The numbers are staggering: in the third quarter, Equinor saw its net profit jump to $9.4 billion from $1.4 billion a year earlier. This is more than the French “supermajors” TotalEnergies ($6.6 billion) and the British ($6.7 billion), whose superprofits are the subject of debate.
Since the beginning of the year, the group has earned nearly $21 billion.
It is reaping the rewards of its efforts to increase its natural gas production for the benefit of Europe, which has paid 60% more for it than it did a year ago due to soaring prices.
Due to the reduction in Russian deliveries as a result of the war in Ukraine, Norway has become the leading supplier of gas to a beleaguered Europe, now covering 25% of its imports.
In the third quarter, Equinor delivered 11% more gas to Europe than a year ago, thanks in part to the restarting of a gas liquefaction plant in Hammerfest, northern Norway, after a fire.

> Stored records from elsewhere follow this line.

First-principles data

conversion of the ring species cyclo[CCH₂CH₂CHCHCH₂CH₂CH]* to cyclo[CCH₂CH₂CHCCH₂CH₂CH]* with release of H* onto Ir(111) by RPBE//rev-vdW-DF2 (remark: not checked against measurements) → energy of reaction with all species adsorbed separately -0.28 eV
F-covered cubic TaN(100) at a coverage of 1.3 F atoms/nm², starting from the clean surface, surface area of 0.77 nm² per cell by r2SCAN+rVV10 (remark: the starting surface has a lower form) → mean net atomic charge (Bader) of added F with 1 Ta neighbours -0.72 e, mean bonded F-Ta interatomic distance, added F attached to 1 Ta 1.925 Å
the reaction MoHCp(CO)2* → MoCp(CO)2* + H* on Mo(110) by rev-vdW-DF2 (remark: this method missed its lab check) → ETS − EIS, with the adsorbed reactant as initial state 0.06 eV
wurtzite Al₀.₈₃Sc₀.₁₇N alloyed with Y at 12.5% of the cation sites, 0 GPa, one Al₃₄Sc₈Y₆N₄₈ quasirandom supercell, lowest of the unconstrained ferroelectric switching paths found, 48 formula units by PBEsol (remark: not checked against measurements) → ferroelectric switching energy barrier 42.2 meV per formula unit
gaseous TeHF, name: fluorohydridotellurium by ωB97X-D3(BJ) → ZPE correction 0.219 eV
In-doped Ge (Fd-3m, 3.4×10²⁰ cm⁻³, 0.781 at.% substitutional In), neutral dopants on a regular lattice, r2SCAN cell of the dopant-free crystal, SOC off, L valley used for the CBM by TASK on r2SCAN geometries (remark: the same calculation in HSE06 missed its lab check) → blue shift of the absorption edge 0.384 eV, hole conductivity effective mass 0.256 m₀, plasma energy Ep without background dielectric screening 1.36 eV
CH₂NCH(ads) → CH₂N(ads) + CH(ads) on Si-terminated t-MoSi₂(112) by rev-vdW-DF2 (remark: this method missed its lab check; the surface itself rearranges) → ETS − EIS, with the adsorbed reactant as initial state 1.46 eV
reaction MoF₄(OH)(g) + e⁻ → MoF₄⁺(g) + OH(g) + 2e⁻ by ωB97M-V//ωB97X-D3(BJ) (remark: not checked against measurements) → minimum energy thermochemically required for the reaction at 0 K 12.83 eV
adsorbed CH₂CHC on Al-terminated θ-CuAl₂(001) by rev-vdW-DF2 → net Bader charge of the adsorbate -2.35 e, ΔΦ (after minus before adsorption) at one adsorbate per 1.46 nm² -0.06 eV, highest harmonic vibrational frequency of the adsorbate 3015 cm-1
ScNi in Pm-3m, averaged over orientations, single crystal with fully diffuse surfaces by r2SCAN + a Boltzmann size-effect model (remark: not checked against measurements; its bulk resistivity comes from a calculation that missed its lab check) → resistivity of a 5 nm wide square wire at 295 K 23.1 μΩ·cm, resistivity of a 10 nm wide square wire at 295 K 15.4 μΩ·cm, resistivity of a 20 nm wide square wire at 295 K 11.6 μΩ·cm, resistivity of a 50 nm wide square wire at 295 K 9.52 μΩ·cm
a-InZnO (In:Zn = 1:3), Zn atom (bonded to 4 O and 1 H; to 5 O without the defect; 1.73 Å from the defect) at an O vacancy holding two H (charge +2; as one H on metal and a hydroxyl; the missing O was bonded to 2 In and 2 Zn; nearest metals Zn at 1.8 Å, Zn at 2.3 Å, In at 2.5 Å, In at 2.6 Å and Zn at 2.8 Å) by r2SCAN (remark: not checked against measurements; a learned potential made the glass; without the cell's charged background, about 0.2 eV higher per unit of positive charge; with the core hole its sign may differ) → ΔEB(Zn 1s, initial state) with respect to the pristine-film Zn average 0.75 eV, ΔEB(Zn 1s, initial state) with respect to the same site in the defect-free cell 0.55 eV
HfCp2Me2 adsorbed on bare α-MoO3(010), intact molecule, surface coverage 0.77 nm^-2 by r2SCAN+rVV10 (remark: partly dissociated, with a bond stretched by over 18%; the gap nearly closes, so it's sensitive to the cell and method; at best metastable, as a reacted form is lower in r2SCAN+rVV10) → surface distortion energy 3.07 eV, ΔE_def of the adsorbate 1.66 eV, adsorbate-surface interaction energy relative to the deformed fragments -6.22 eV, nonlocal dispersion contribution to the adsorption energy -0.69 eV
(2×1) Si₀.₅Ge₀.₅(100) with one chlorine atom chemisorbed on each atom of the surface dimers, etch step (*Ge)2(*SiCl)GeCl + Cl2(g) → (*Ge)2GeCl2 + *SiCl2 (Cl2 breaking the Ge-Si dimer bond), attack on the 2.47 Å bond of Ge, initial distances to Cl, Ge, Ge and Si of 2.16, 2.44, 2.45 and 2.47 Å respectively, 1.22 nm² slab cell by r2SCAN+rVV10 (remark: one random arrangement of the alloy) → r(Ge–Cl) (newly formed bond, product) 2.25 Å, r(Si–Cl) (newly formed bond, product) 2.09 Å
InGaZnO₄ with an amorphous structure, O atom (bonded to 2 In and 1 Zn; 3.45 Å from the defect) at an O vacancy holding one H (charge +1; as H on metal; the missing O was bonded to 2 Ga and 2 Zn; nearest metals Zn at 1.7 Å, Ga at 1.7 Å, Ga at 2.3 Å, Zn at 2.6 Å and Zn at 3.6 Å) by HSE06 on r2SCAN geometries (remark: such values missed their lab check; a learned potential made the glass) → ¹⁷O quadrupole coupling constant (C_Q) 4.66 MHz
vacant O site in amorphous In–Zn oxide (In:Zn = 1:1), realization no. 6 of the 162-atom cell by HSE06 + transition-state theory with r2SCAN prefactors (remark: a learned potential made the glass; not checked against measurements) → log10 D (cm²/s) at 100 °C, EF at the CBM, with trapping in charge state 0 -18.6, log10 D (cm²/s) at 200 °C, EF at the CBM, with trapping in charge state 0 -15.2, log10 D (cm²/s) at 300 °C, EF at the CBM, with trapping in charge state 0 -13.0, log10 D (cm²/s) at 400 °C, EF at the CBM, with trapping in charge state 0 -11.5
the gas-phase reaction Cd(OMe)2 → CdH(OMe) + HCHO by PBE0-D3(BJ) (remark: not checked against measurements) → reaction enthalpy ΔHr at T = 298 K 73.1 kJ mol⁻¹, reaction entropy ΔSr (298 K, 1 bar) 146 J/(mol K)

“The Russian war in Ukraine has changed energy markets, reduced energy availability and increased prices,” noted CEO Anders Opedal. “Equinor continues to provide stable flow and high production, with record levels of gas from the Norwegian continental shelf.”

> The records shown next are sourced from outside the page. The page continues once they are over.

compound & space group & case & experiment & method & remark & result \\
\hline
hexagonal Co$_9$Gd$_2$C$_6$ & No. 191 & - & - & PBE+U & - & calculated lowest unoccupied minus highest occupied band energy on the Brillouin-zone sampling grid (can exceed the band gap, 0 if smaller than 0.1 eV) 0.00 eV \\
trigonal Ti$_2$HfPb$_3$O$_9$ & No. 164 & under biaxial strain of -3% in the (10$\bar{1}$0) plane & - & MACE-MPA-0 (machine-learned potential) & - & cell volume per atom 12.8 Å^3/atom \\
trigonal Zr$_3$HfSe$_8$ & No. 164 & - & - & HSE06+D3(BJ)-ATM & doubtful: the step to a band edge, which was taken from another method's bands, may not hold here & calculated E$_g$ (direct) 0.859 eV \\
monoclinic GaInNAs & No. 8 & - & - & DFT-PBE & - & cell volume per atom 19.4 Å^3/atom \\
rocksalt niobium(IV) carbide & - & - & volume = 11.16 Å³/atom (diffraction) & DFT-PBE & - & cell volume per atom 11.3 Å^3/atom \\
L21 Co$_2$ZnGe & - & in the FeCo$_2$Ge lattice & - & PW91 & - & calculated band gap 0.00 eV \\
VS2 & - & sheet, +3% uniaxial strain in its plane, at right angles to a shortest lattice vector, other dimensions held & - & DFT (LDA) & doubtful & strain energy per atom 7.543 meV per atom \\
Pt2AgCu3 & Pm & - & - & DFT (LDA) & doubtful: it includes the strain energy of another functional's geometry & E$_{form}$ -0.05 eV per atom \\
hexagonal MnSTe & No. 187 & in the ReSTe lattice & - & DFT-PBEsol & - & density of electronic states g(E) within roughly 0.2 eV on either side of the Fermi level 0.729 states/eV per atom; DOS spin polarization near E$_F$ 17.29 %; largest local magnetic moment (spin contribution) 2.118 μB \\
monoclinic WNbSi$_4$ & No. 12 & under biaxial strain of +2.25% in the (100) plane & - & PET-OMat-S (machine-learned potential) & - & strain energy per atom 18.73 meV per atom; average in-plane stress (σ$_{xx}$ + σ$_{yy}$)/2 (tensile > 0) 8.604 GPa \\
MgVPCl & P4/mmm & -2.25% biaxial strain in the (001) plane, other dimensions held & - & DFT-PBE & - & mean distance to the closest neighbouring atom 2.558 Å; shortest Cl–neighbor distance in the first coordination shell 2.558 Å; first-shell Cl bond distance (max.) 2.575 Å \\
zincblende mercuric telluride & - & - & volume = 33.50 Å³/atom (diffraction) & DFT-r2SCAN & - & cell volume per atom 35.6 Å^3/atom \\
orthorhombic ZnMnTe$_2$ & No. 58 & - & - & DFT (LDA) & - & DOS spin polarization near E$_F$ -55.84 %; largest local magnetic moment (spin contribution) 2.752 μB \\
trigonal InGa$_2$N$_3$ & No. 156 & - & - & DFT (LDA) & - & cell volume per atom 12.6 Å^3/atom \\
orthorhombic NiPtCoFe & No. 47 & - & - & SevenNet-l3i5 (machine-learned potential) & without LO-TO splitting & highest-frequency Γ mode without LO–TO splitting 256 cm-1 \\
trigonal platinum(IV) sulfide (PtS$_2$) & No. 164 & under biaxial strain of +2% in the (0001) plane, other dimensions fixed & PtS2 (P-3m1): highest zone-centre phonon = 343 cm⁻¹ (film, Raman) & GFN1-xTB (tight binding) & without LO-TO splitting & highest-frequency Γ mode without LO–TO splitting 270 cm-1 \\
Sc2O3 & R-3c & - & Sc2O3 (Ia-3): band gap = 6.0 eV (approximate) & DFT (LDA) & - & calculated band gap 4.21 eV \\
ScSn3Ge4 & Pm-3m & - & - & DFT-PBE & - & G$_{VRH}$ 11.75 GPa; Hill Young's modulus E$_H$ 33.07 GPa; C$_{11}$ 110.4 GPa; C$_{12}$ 34.06 GPa; C$_{44}$ 3.81 GPa \\
cubic InLa$_3$O & No. 221 & in the Pr$_3$InO lattice & - & r2SCAN+rVV10 & - & bulk modulus B 85 GPa \\
D022 VNi3 & I4/mmm & at 8 GPa & VNi3 (I4/mmm) at ambient pressure: volume = 11.14 Å³/atom (diffraction) & MEAM (force field) & - & cell volume per atom 11.6 Å^3/atom \\
monoclinic Ni$_2$CoRu & No. 12 & - & - & DFT-PBEsol & doubtful: it includes the strain energy of another functional's geometry & E$_{form}$ 0.14 eV per atom \\
orthorhombic NiMnF$_4$ & No. 65 & - & - & DFT-PBEsol & - & first-shell Ni bond distance (max.) 2.036 Å \\
tetragonal Sn$_5$MgO$_6$ & No. 99 & under biaxial strain of -0.75% in the (001) plane & - & CHGNet 0.3.0+D3(BJ) (machine-learned potential) & - & strain energy per atom 0.669 meV per atom; average in-plane stress (σ$_{xx}$ + σ$_{yy}$)/2 (tensile > 0) -0.866 GPa \\
InGa3P4 & P3m1 & - & - & DFT-PBEsol & - & calculated E$_g$ (direct) 0.827 eV \\
tetragonal Nb$_2$BiKO$_6$ & No. 121 & - & - & SevenNet-0 (machine-learned potential) & - & lowest optical phonon frequency at Γ (imaginary shown as negative) -81.52 cm-1 \\
TaNbN2 & C2 & - & - & DFT-PBE & doubtful & average electron effective mass 0.48 m_e \\
B2NAs & P-4m2 & +1% biaxial strain in the (110) plane & - & rSCAN & - & cell volume per atom 9.7 Å^3/atom \\
tetragonal barium diazenide (BaN$_2$) & No. 139 & - & BaN2 (C2/c): volume = 18.39 Å³/atom (295 K, diffraction) & DFT-PBE & - & cell volume per atom 18.8 Å^3/atom \\
cubic HgCs$_2$Te & No. 225 & - & - & DFT-r2SCAN & - & bulk modulus B 13 GPa \\
monoclinic Zr$_3$HfC$_4$ & No. 12 & under biaxial strain of -3% in the (010) plane & - & DFT-PBE & - & first-shell Zr bond distance (max.) 2.342 Å; relative change in the (010) interplanar spacing 1.696 % \\
HfTaAl3C4 & P-6m2 & - & - & DFT-PBEsol & - & cell volume per atom 11.3 Å^3/atom \\
tetragonal ZnHgTe$_2$ & No. 115 & -4.5% strain along [001], no Poisson relaxation & - & DFT-PBE & without LO-TO splitting & highest-frequency Γ mode without LO–TO splitting 176 cm-1 \\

“The role of Norway and Equinor as a reliable energy supplier is more important than ever,” he argued in a statement.
As the Scandinavian country plays an increasingly important role in Europe’s energy supply, especially as winter approaches, particular attention is paid to the safety of its oil and gas installations.
After the sighting of mysterious drone flights, including near oil platforms far out at sea, and the alleged sabotage of the Nord Stream 1 and 2 gas pipelines in the nearby Baltic Sea, Oslo has increased security around its strategic sites.
– War profiteer’? –
Globally and including oil, Equinor produced just over 2 million barrels of oil equivalent per day (Mboe/d) in the third quarter, an increase of 1% year-on-year.

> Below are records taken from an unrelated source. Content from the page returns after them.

First-principles data

## tetragonal YNi2P2(103) (space group I4/mmm, #139), Ni termination above P
r2SCAN meta-GGA results
mean tensile surface stress (τ11 + τ22)/2: 1.8 N/m

## orthorhombic Cu2MgSiSe2S2(001) (space group Fmm2, #42), half a plane of Cu termination above 2 S, from the bulk band edges
HSE06 hybrid DFT results
VBM depth below vacuum: 5.48 eV

## Ba2GaNbO6 (space group Fm-3m), K on Ba's site
r2SCAN with HSE06 band edges results
(0/1-) CTL above the VBM: 0.51 eV
(0/1-) CTL below the CBM: 4.30 eV

## zincblende SiGe (space group F-43m, #216), F–Ga complex (F_i–Ga_Si), modeled as an ordered alloy
HSE06 hybrid DFT results
remark: Ga_Si–F_i can rearrange into a lower defect
metastable (1-/2-) CTL above the VBM: 0.27 eV
metastable (1-/2-) CTL below the CBM: 0.82 eV

## Co3S4 (space group Fd-3m), (100) surface, ending in half a plane of Co over 2 S, from the bulk band edges
r2SCAN meta-GGA results
VBM depth below vacuum: 5.78 eV

## LaYGeCl2 (space group P3m1)
r2SCAN+rVV10 results
E_exf per unit area: 14.1 meV/Å²
per-atom exfoliation energy: 44 meV per atom
vacuum level difference between the two sides of the monolayer: 0.16 eV
geometric thickness of one layer (without vdW radii): 6.48 Å

## tetragonal HfTi2Ni4Sb4(001) (space group I-42m, #121), 2 Ni termination above Sb, from the bulk band edges
r2SCAN meta-GGA results
conduction band minimum below the vacuum level: 3.67 eV

## orthorhombic Tl2InAlS4 (space group Pmn2_1, #31)
r2SCAN+rVV10 results
ΔE_hull: 68 meV per atom
crystal binding energy relative to isolated atoms: 3.74 eV atom⁻¹
D_calc: 5.07 g/cm3
heat of formation with spin-orbit effects included: -0.777 eV atom⁻¹

## W3MoS8 (space group P-6m2), W vacancy, site 1a at 0 0 0, in the growth that favours it most
r2SCAN+rVV10 with HSE06 band edges results
defect formation energy with EF halfway between the VBM and CBM: 3.78 eV

## Gd2Ni2O5 (space group P4/mmm)
r2SCAN+U results
closest Ni–O contact distance: 1.90 Å
closest Gd–O contact distance: 2.44 Å

## rhombohedral BaTiO3 (space group R3m), Fe on Ba's site
r2SCAN with HSE06 band edges results
remark: further charges may be stable
N_unpaired (q = +2): 4
N_unpaired (q = 0): 4

## Na2PdCl6 (space group R-3)
r2SCAN+rVV10 results
calculated Eg^dir: 1.79 eV

## hafnium zirconate, interstitial Al (Al_i) diffusion, ordered ferroelectric, +3 charge state
r2SCAN meta-GGA results
remark: this method missed its lab check
migration barrier along [1 0 0]: 2.22 eV

## monoclinic Al4(P2S6)3 (space group C2, #5), Br replacing S (Br_S), Wyckoff position 4c at (0.08, 0.02, 0.76)
r2SCAN+rVV10 with HSE06 band edges results
N_unpaired (q = +1): 0.00
N_unpaired (q = 0): 1
N_unpaired (q = -1): 0.00

## Mg3MoN4 (space group Pmn21), interstitial Mo
r2SCAN with HSE06 band edges results
remark: further charges may be stable
(2+/1+) CTL above the VBM: 2.58 eV
(2+/1+) CTL below the CBM: 1.68 eV
(1+/0) CTL above the VBM: 3.21 eV
(1+/0) CTL below the CBM: 1.04 eV

## tetragonal Sr2Cu3O4Cl2(112) (space group I4/mmm, #139), Cu2O2 termination above Sr and, on the other side, Sr termination above CuO2Cl2
r2SCAN meta-GGA results
mean surface excess energy per unit area: 0.80 J/m^2
mean direction-averaged surface stress (tensile positive): 1.4 N/m

## monoclinic Mg2ZnTe3 (space group Cc, #9), Li replacing Mg (Li_Mg), Wyckoff position 4a at (0, 0.08, 0), chemical potentials most favourable to the defect
r2SCAN+rVV10 with HSE06 band edges results
remark: further charges may be stable
defect formation energy with EF halfway between the VBM and CBM: 0.02 eV

## Ba2HfTiO6 (space group P4mm)
r2SCAN with HSE06 band edges results
remark: only lower bounds
p-type pinning level above the valence band edge: 1.17 eV
n-type doping limit below the CBM: -0.64 eV

## cubic Ga4As3P (space group P-43m, #215), C replacing As (C_As)
HSE06 hybrid DFT results
(0/1-) CTL above the VBM: 0.04 eV
(0/1-) CTL below the CBM: 1.63 eV

## rhombohedral Ba2MnB6O12(10-11) (space group R-3, #148), O termination above O
r2SCAN+U results
unoccupied surface-state position below the conduction band edge: 0.18 eV
mean tensile surface stress (τ11 + τ22)/2: -0.8 N/m

## tetragonal BaNbRhAs2(001) (space group I-4m2, #119), half a plane of Ba termination above As
r2SCAN meta-GGA results
surface energy γ: 0.62 J/m^2

## orthorhombic Rb2Pt3S4(001) (space group Fmmm, #69), Rb termination above 2 S, from the bulk band edges
r2SCAN+rVV10 results
VBM depth below vacuum: 3.47 eV

## GeTe1−xSex (x = 0.378) (space group R3m, #160), disordered solid solution
HSE06 hybrid DFT results
calculated band-gap energy: 0.77 eV

## tetragonal Ag2AlBS4(110) (space group I-4, #82), S termination above AgB, from the bulk band edges
HSE06 hybrid DFT results
conduction band minimum below the vacuum level: 3.31 eV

The group’s preferred indicators, adjusted operating income – which eliminates certain exceptional items – jumped to $24.3 billion from $9.8 billion a year ago, and adjusted net income to $6.7 billion from $2.8 billion.
Revenues almost doubled to 43.6 billion. Unlike in other countries, these “super-profits” are little debated in Norway, a country that owes its prosperity to its immense energy resources and where oil companies are already heavily taxed (78%).
As Equinor is 67% owned by the Norwegian state, a large part of these profits will be added to the country’s huge sovereign wealth fund, which is currently worth nearly 1,200 billion euros.
For the third quarter, the group is proposing to pay a special dividend of $0.7 per share in addition to a regular dividend of $0.2.
It also plans to launch a fourth tranche of its share buyback program, which is expected to reach $6 billion this year.
But these “superprofits” annoy environmentalists.
“Equinor is bathing in money because of the war in Ukraine, but yet does not have to pay a contribution in the face of high prices and will continue to use at least 80% of its investments to produce more oil and gas. Irresponsible,” tweeted Truls Gulowsen, head of the Norwegian branch of the NGO Friends of the Earth.
Above all, Norway’s enrichment has led to it being accused of being a “war profiteer”.
“If there are times when it is not fun to make money, this is one of them,” says Norwegian Oil and Energy Minister Terje Aasland – while stubbornly rejecting the demand of some EU countries, including France, to cap the price of gas.
According to Oslo, a cap could be counterproductive by diverting certain volumes of gas from the European continent.